> **Study questions**:
• 1. According to the blue card case excerpt, what type of notice did the respondent decide to issue?
• 2. List every Act cited in the blue card case excerpt, giving its title and year without the section numbers.

> **Document excerpt**:
ADMINISTRATIVE LAW – ADMINISTRATIVE TRIBUNALS – QUEENSLAND CIVIL AND ADMINISTRATIVE TRIBUNAL – review of decision by respondent to issue a negative notice for a blue card

FAMILY LAW AND CHILD WELFARE – CHILD WELFARE UNDER STATE OR TERRITORY JURISDICTION AND LEGISLATION – OTHER MATTERS – blue card – application for review – where applicant has conviction for a serious offence and other offences – whether an ‘exceptional case’ – application of mandatory considerations.

Human Rights Act 2019 (Qld), s 8, s 13, s 58, s 21, s 23, s 36(2), s 58

Queensland Civil and Administrative Tribunal Act 2009 (Qld), s 19, s 20, s 24, s 66

Working with Children (Risk Management and Screening) Act 2000 (Qld), s 5, s 6, s 225, s 226, s 360, Schedule 2

Commissioner for Children and Young People and Child Guardian v FGC [2011] QCATA 291

Commissioner for Young People and Child Guardian v Lister (No2) [2011] QCATA 87

QCATA 87 Commissioner for Children and Young People and Child Guardian v Maher and Anor [2004] QCA 492

Commissioner for Children and Young People and Child Guardian v Ram [2014] QCATA 27

Re TAA [2006] QCST 11.

> **Data excerpt**:
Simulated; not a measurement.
{"formula": "C10H10F2N2O4", "space_group": "P2_1", "property": "orbital make-up of the electronic states", "method": {"name": "r²SCAN+rVV10, with Löwdin's projections of the states", "program": "our DFT code", "known_error": "In our tests on 61 crystals, our DFT code and VASP agreed within 0.05 eV on a centre and 1 point on a share nine times in ten, but another choice of orbitals often changes a share by 10 to 60% of itself, and typically moves a centre by 0.1 eV, or by 0.3 for an early metal's d and 0.7 for a metal's p."}, "notes": ["Our DFT code projects the states on free atoms' orbitals, made orthogonal by Löwdin's method, and our own script averages over energy, so counts and shares are approximate.", "A shell's centre is the mean energy of the middle 80% of its filled states, over all its element's atoms, and its marks are the means around their 10% and 90% points. Its count includes its share of the bonds, so a formally empty shell has one too.", "Energies are from the valence-band top, and states are counted down to −12 eV. A shell may have gaps between its marks, so its centre is a mean and needn't be a level. Weight in a distant band can pull a mark far out, and the centre too.", "The shares of the highest filled and the lowest empty state are means over any states that are degenerate with them. Those within 0.3 eV can differ, since a flatter band nearby can outweigh that state.", "The rest of the states lies in shells that aren't named, such as most elements' outer s, or in no orbital, as between the atoms.", "The remaining notes are on the crystal's structure and ground state.", "In a crystal of molecules, the gap in r²SCAN+rVV10 was typically 35 to 45% narrower than by G₀W₀ in our tests."], "caution": "Some of these results are doubtful; see the notes after them.", "structure": {"cell": {"a": 6.42, "b": 6.953, "c": 11.21, "beta": 97.71}, "sites": [["C", "2a", 0.0132, 0, 0.3861], ["C", "2a", 0.1407, 0.3372, 0.312], ["C", "2a", 0.1429, 0.1226, 0.3169], ["C", "2a", 0.1647, 0.4471, 0.9616], ["C", "2a", 0.2416, 0.0098, 0.4283], ["C", "2a", 0.2553, 0.6064, 0.9063], ["C", "2a", 0.3307, 0.8712, 0.2436], ["C", "2a", 0.3846, 0.8634, 0.382], ["C", "2a", 0.3945, 0.2318, 0.8639], ["C", "2a", 0.4103, 0.5741, 0.8389], ["H", "2a", 0.0474, 0.3927, 0.379], ["H", "2a", 0.0684, 0.3841, 0.223], ["H", "2a", 0.1587, 0.1502, 0.9603], ["H", "2a", 0.1981, 0.7495, 0.9205], ["H", "2a", 0.2488, 0.7419, 0.2072], ["H", "2a", 0.293, 0.0858, 0.5114], ["H", "2a", 0.3639, 0.7178, 0.4142], ["H", "2a", 0.3969, 0.4636, 0.2671], ["H", "2a", 0.4858, 0.6888, 0.7958], ["H", "2a", 0.4531, 0.4073, 0.5903], ["O", "2a", 0.0284, 0.4578, 0.0296], ["O", "2a", 0.2018, 0.034, 0.214], ["O", "2a", 0.3507, 0.4065, 0.3384], ["O", "2a", 0.4479, 0.0674, 0.8407], ["N", "2a", 0.2394, 0.2676, 0.9335], ["N", "2a", 0.4864, 0.3936, 0.822], ["F", "2a", 0.0735, 0.3351, 0.6626], ["F", "2a", 0.1228, 0.5849, 0.5479]], "relaxed_in": "r²SCAN+rVV10", "starting_structure": "a measured one from the Crystallography Open Database"}, "values": {"filled_shells": {"C 2p": {"electrons_per_atom": 2.5, "centre_eV": -5.28, "lower_mark_eV": -9.6, "upper_mark_eV": -1.1}, "H 1s": {"electrons_per_atom": 0.6, "centre_eV": -5.62, "lower_mark_eV": -9.7, "upper_mark_eV": -2.0}, "O 2p": {"electrons_per_atom": 4.6, "centre_eV": -3.22, "lower_mark_eV": -7.5, "upper_mark_eV": -0.5}, "N 2p": {"electrons_per_atom": 3.7, "centre_eV": -6.07, "lower_mark_eV": -11.6, "upper_mark_eV": -0.8}, "F 2p": {"electrons_per_atom": 5.3, "centre_eV": -5.85, "lower_mark_eV": -9.5, "upper_mark_eV": -3.4}}, "shares_within_0.3_eV_of_the_valence_band_top_percent": {"O 2p": 40, "C 2p": 39, "N 2p": 12, "F 2p": 4, "H 1s": 3, "the rest": 3}, "shares_within_0.3_eV_of_the_conduction_band_bottom_percent": {"C 2p": 68, "N 2p": 14, "O 2p": 12, "H 1s": 1, "the rest": 5}, "shares_of_the_highest_filled_state_percent": {"C 2p": 43, "O 2p": 34, "N 2p": 17, "F 2p": 3, "H 1s": 2, "the rest": 2}, "shares_of_the_lowest_empty_state_percent": {"C 2p": 68, "N 2p": 13, "O 2p": 13, "H 1s": 1, "the rest": 6}}, "ground_state": {"method": "r²SCAN+rVV10", "program": "our DFT code", "energy_above_hull_meV_per_atom": 303, "magnetic_order": "none"}, "notes_on_the_results": {"notes": ["What a shell has below the lowest energy that is counted, as in the 2s bands of N, O and F, is left out, so its count can be short. That limit may run through a band here, so the marks and centres of N 2p may depend on it.", "The remaining notes are on the crystal's structure and ground state.", "Its volume ends 8% smaller than in the measured structure from which it began. The calculation leaves out thermal and zero-point expansion."]}, "run_times": {"this_property": ["Our DFT code, r²SCAN+rVV10 single point with density of states (56 atoms, 48 k-points, 360-point k-mesh for the density of states): 4.1 min on 16 vCPUs (Intel Xeon)."]}}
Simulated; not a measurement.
{"material": "amorphous Si₆₃Ca₃₇ oxynitride with 36% N", "family": "silicate glasses and oxynitrides", "design": {"base": "Si", "second": "Ca", "second_percent": 37, "third": null, "third_percent": 0, "fourth": null, "fourth_percent": 0, "nitrogen": 36}, "nominal_atomic_percent": {"Ca": 15.54, "N": 20.88, "O": 37.12, "Si": 26.46}, "method": "One cell of this glass, which learned potentials quenched from the melt and DFT then relaxed. One cell's values scatter about the glass's. Springs kept the hot anions from pairing. So fast a quench leaves more disorder than a real glass has, and the composition may really crystallise or unmix. VASP then calculated the cells in r²SCAN+rVV10 at one k-point, without spin. A cell counts as relaxed if no force is over 0.15 eV/Å. A learned potential proposes how the ions follow a strain or a field, and directions in which it slides are pinned. That can leave one cell's modulus a fifth too high. The moduli are Voigt's averages, an upper bound. Neighbours are counted within 1.32 times the cation's usual distance to its three nearest anions, and their means are over the cations. The mean bond length averages each kind of bond's median. The formation energy is from the elements' crystals and molecules, whose runs had their own cutoff and k-meshes, with no correction. The electrons' responses are plain r²SCAN's. The spectrum is of independent electrons on a finer mesh, with the empty bands raised by HSE06's shift. Tauc's line is fitted where α is 30,000 to 200,000 per cm, and no gap is given where it ends well below the cells' lowest transitions. The index is at 633 nm, from ε∞ in a finite field, with that spectrum's dispersion.", "check_against_measurements": {"summary": "Against measurements on dense films and bulk glasses of oxides and oxynitrides, this method's mean error, and its root-mean-square error in a change, were: density 1% low and 5% (45 cases); Young's modulus 18% low and 21% (29 cases); index 1% high and 3% (34 cases); dielectric constant κ 3% low and 37% (76 cases); Tauc gap 13% low and 23% (31 cases, and 1 with no value). Over amorphous materials of all sorts, they were 1% high and 2% for 50 bond lengths, and 1% high and 13% for 53 coordination numbers. No formation energy or thermal conductivity was compared.", "properties": {"density": {"bar": "met", "least_change_taken_as_resolved": "12%"}, "Young's modulus": {"bar": "missed, with an error in a change of 21% (23% among films), against a bar of 11% and 64% for predicting no change", "least_change_taken_as_resolved": "26%"}, "refractive index": {"bar": "missed, with an error in a change of 4.1% among films, against a bar of 3.5% and 19% for predicting no change", "least_change_taken_as_resolved": "7%"}, "dielectric constant κ": {"bar": "missed, with an error in a change of 37% (45% among films), against a bar of 15% and 90% for predicting no change", "least_change_taken_as_resolved": "57%"}, "Tauc gap": {"bar": "missed, with an error in a change of 23%, against a bar of 9% and 39% for predicting no change", "least_change_taken_as_resolved": "26%"}, "mean bond length": {"bar": "missed, with an error in a change of 2.7% among films, against a bar of 2% and 22% for predicting no change", "least_change_taken_as_resolved": "4%"}, "mean coordination number": {"bar": "missed, with an error in a change of 13% (15% among films), against a bar of 10% and 69% for predicting no change", "least_change_taken_as_resolved": "17%"}}}, "atoms_in_the_cell": {"Ca": 16, "N": 22, "O": 37, "Si": 27}, "density_g_per_cm3": 2.866, "youngs_modulus_gpa": 105.012, "mean_coordination": 4.744, "mean_bond_length_angstrom": 2.033, "formation_energy_ev_per_atom": -2.418, "static_dielectric_constant": 9.056, "refractive_index": 1.784, "tauc_gap_ev": 4.721, "bulk_modulus_gpa": 80.856, "shear_modulus_gpa": 40.907, "electronic_dielectric_constant": 3.106, "hse06_gap_between_levels_at_gamma_ev": 4.388, "failures": [], "structure_from_the_learned_potential": {"cubic_cell_side_angstrom": 11.02, "positions_angstrom": {"Ca": [[4.127, 1.285, 7.369], [0.733, 1.572, 7.353], [5.043, 5.123, 0.057], [6.886, 8.305, 4.926], [0.552, 8.436, 5.947], [3.885, 2.366, 2.289], [2.96, 4.096, 5.532], [7.157, 3.546, 2.138], [9.379, 2.493, 4.832], [1.942, 9.611, 9.139], [7.57, 7.593, 10.177], [10.28, 4.844, 0.544], [9.077, 9.698, 2.468], [1.976, 10.341, 1.456], [2.207, 4.214, 8.941], [3.952, 7.132, 7.619]], "N": [[4.499, 9.044, 3.36], [9.245, 4.178, 7.045], [1.922, 2.989, 3.71], [9.047, 3.457, 9.885], [10.768, 7.432, 3.835], [10.687, 6.364, 7.095], [6.451, 10.733, 7.397], [10.707, 4.685, 4.713], [6.56, 10.636, 1.96], [7.442, 1.147, 9.634], [5.928, 1.823, 3.618], [7.47, 10.51, 4.603], [5.074, 3.109, 6.096], [4.766, 4.456, 2.267], [8.163, 5.992, 8.576], [8.5, 6.394, 5.459], [6.322, 6.163, 3.766], [10.414, 3.077, 2.381], [8.834, 5.713, 2.754], [2.589, 8.881, 5.056], [6.588, 3.648, 8.529], [3.576, 6.257, 4.369]], "O": [[0.563, 9.583, 10.947], [9.086, 8.619, 0.527], [8.493, 1.336, 2.887], [2.356, 1.761, 8.98], [3.038, 1.106, 0.567], [3.85, 9.905, 7.934], [4.606, 10.722, 5.604], [8.52, 9.815, 8.914], [1.776, 7.414, 8.263], [9.474, 1.335, 0.466], [4.873, 7.29, 9.695], [0.229, 1.237, 5.08], [0.136, 10.011, 7.718], [6.24, 3.114, 0.195], [6.099, 9.595, 9.842], [1.091, 3.883, 6.964], [9.073, 0.037, 6.712], [4.833, 1.69, 9.525], [2.161, 7.779, 2.55], [7.006, 6.05, 0.899], [7.345, 3.855, 4.625], [6.24, 5.46, 6.443], [10.435, 7.72, 9.514], [2.529, 1.7, 5.994], [0.948, 5.297, 2.433], [3.426, 9.431, 10.751], [0.529, 5.396, 9.63], [10.043, 0.983, 8.95], [2.71, 0.34, 3.762], [5.433, 8.293, 0.92], [7.426, 1.802, 5.95], [7.234, 8.185, 2.647], [5.496, 8.305, 6.565], [10.858, 0.192, 2.332], [0.148, 7.169, 1.005], [4.081, 4.838, 7.808], [3.358, 3.55, 10.679]], "Si": [[7.427, 6.528, 2.374], [0.383, 6.686, 8.687], [4.747, 5.586, 3.395], [9.982, 1.497, 2.007], [9.734, 6.101, 4.13], [5.511, 4.227, 7.297], [9.021, 1.795, 10.015], [0.56, 3.91, 3.285], [10.572, 8.364, 0.004], [6.977, 0.527, 3.279], [1.738, 1.537, 4.579], [0.737, 6.952, 2.53], [8.974, 5.997, 7.122], [10.815, 4.678, 6.462], [6.294, 2.432, 9.781], [3.34, 1.976, 10.291], [8.286, 4.258, 8.614], [7.052, 10.625, 9.029], [5.847, 9.183, 2.207], [7.558, 0.182, 6.12], [6.26, 2.589, 5.056], [5.074, 9.789, 6.921], [7.117, 5.412, 5.071], [9.732, 10.6, 8.134], [4.796, 8.704, 10.488], [3.208, 7.83, 3.865], [3.591, 10.114, 4.475]]}}, "structure_relaxed_by_dft": {"cubic_cell_side_angstrom": 11.004, "positions_angstrom": {"Ca": [[4.105, 1.288, 7.362], [0.728, 1.57, 7.344], [5.009, 5.122, 0.076], [6.867, 8.296, 4.915], [0.554, 8.438, 5.933], [3.863, 2.372, 2.275], [2.954, 4.087, 5.533], [7.147, 3.545, 2.124], [9.362, 2.51, 4.826], [1.939, 9.58, 9.121], [7.539, 7.559, 10.161], [10.246, 4.857, 0.542], [9.044, 9.711, 2.419], [1.972, 10.32, 1.459], [2.201, 4.212, 8.958], [3.971, 7.092, 7.598]], "N": [[4.506, 9.038, 3.363], [9.242, 4.158, 7.037], [1.924, 2.993, 3.697], [9.024, 3.447, 9.896], [10.775, 7.418, 3.836], [10.677, 6.348, 7.08], [6.442, 10.717, 7.391], [10.699, 4.674, 4.705], [6.571, 10.616, 1.944], [7.431, 1.139, 9.637], [5.924, 1.832, 3.592], [7.456, 10.496, 4.592], [5.059, 3.108, 6.075], [4.751, 4.448, 2.282], [8.165, 5.972, 8.572], [8.489, 6.388, 5.454], [6.307, 6.172, 3.762], [10.401, 3.079, 2.368], [8.829, 5.707, 2.749], [2.577, 8.894, 5.034], [6.583, 3.63, 8.509], [3.571, 6.261, 4.39]], "O": [[0.55, 9.591, 10.928], [9.056, 8.593, 0.508], [8.487, 1.339, 2.886], [2.346, 1.762, 8.97], [3.039, 1.084, 0.573], [3.839, 9.901, 7.928], [4.596, 10.727, 5.598], [8.508, 9.788, 8.902], [1.795, 7.38, 8.234], [9.472, 1.299, 0.475], [4.88, 7.261, 9.678], [0.22, 1.251, 5.073], [0.141, 9.994, 7.702], [6.21, 3.119, 0.197], [6.08, 9.575, 9.829], [1.108, 3.884, 6.967], [9.057, 0.044, 6.714], [4.822, 1.678, 9.509], [2.179, 7.757, 2.529], [6.994, 6.025, 0.898], [7.329, 3.862, 4.616], [6.216, 5.458, 6.44], [10.437, 7.725, 9.477], [2.519, 1.701, 5.986], [0.941, 5.292, 2.412], [3.406, 9.387, 10.741], [0.52, 5.39, 9.626], [10.038, 0.982, 8.947], [2.717, 0.362, 3.743], [5.423, 8.266, 0.926], [7.414, 1.806, 5.933], [7.233, 8.173, 2.636], [5.476, 8.298, 6.543], [10.858, 0.188, 2.346], [0.152, 7.173, 0.992], [4.069, 4.806, 7.81], [3.352, 3.532, 10.688]], "Si": [[7.419, 6.517, 2.371], [0.388, 6.67, 8.663], [4.732, 5.586, 3.403], [9.977, 1.493, 2.013], [9.728, 6.096, 4.125], [5.503, 4.209, 7.287], [9.01, 1.783, 10.017], [0.562, 3.909, 3.276], [10.552, 8.36, 10.994], [6.969, 0.532, 3.266], [1.734, 1.541, 4.564], [0.744, 6.946, 2.517], [8.963, 5.974, 7.113], [10.81, 4.665, 6.452], [6.284, 2.428, 9.768], [3.336, 1.959, 10.279], [8.279, 4.236, 8.605], [7.039, 10.606, 9.022], [5.844, 9.17, 2.203], [7.545, 0.185, 6.111], [6.247, 2.59, 5.038], [5.063, 9.784, 6.912], [7.098, 5.42, 5.069], [9.722, 10.584, 8.13], [4.787, 8.677, 10.476], [3.204, 7.829, 3.865], [3.59, 10.115, 4.46]]}}, "run_times": ["melt and quench on the learned potential PET-MAD-S 1.6 (with VASP's single points, to correct its pressure), 6 runs (95 to 102 atoms): 3,081 to 8,652 s each on 4 vCPUs (AMD EPYC, Intel Xeon).", "r²SCAN+rVV10 relaxation in VASP, 6 runs (95 to 102 atoms): 320 to 421 s each on 16 vCPUs (AMD EPYC, Intel Xeon).", "r²SCAN response to a field in VASP, 4 runs (95 to 102 atoms): 1,137 to 1,888 s each on 16 vCPUs (AMD EPYC, Intel Xeon).", "r²SCAN response to a field in VASP (again, by damped steps, as the Born charges had missed their sum rule) (98 atoms): 3,198 s on 16 vCPUs (AMD EPYC).", "r²SCAN+rVV10 force constants in VASP, 4 runs (95 to 102 atoms): 438 to 799 s each on 16 vCPUs (AMD EPYC, Intel Xeon).", "r²SCAN+rVV10 elastic constants in VASP, 5 runs (95 to 102 atoms): 666 to 1,444 s each on 16 vCPUs (AMD EPYC, Intel Xeon).", "HSE06 levels in VASP, 4 runs (95 to 102 atoms): 167 to 215 s each on 16 vCPUs (AMD EPYC).", "r²SCAN optical spectrum in VASP, 4 runs (95 to 102 atoms): 644 to 986 s each on 16 vCPUs (AMD EPYC).", "r²SCAN+rVV10 elastic constants in VASP, with no result: 803 s on 16 vCPUs (AMD EPYC)."]}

> **Solutions per task**:
• 1. A negative notice.

• 2. Human Rights Act 2019; Queensland Civil and Administrative Tribunal Act 2009; Working with Children (Risk Management and Screening) Act 2000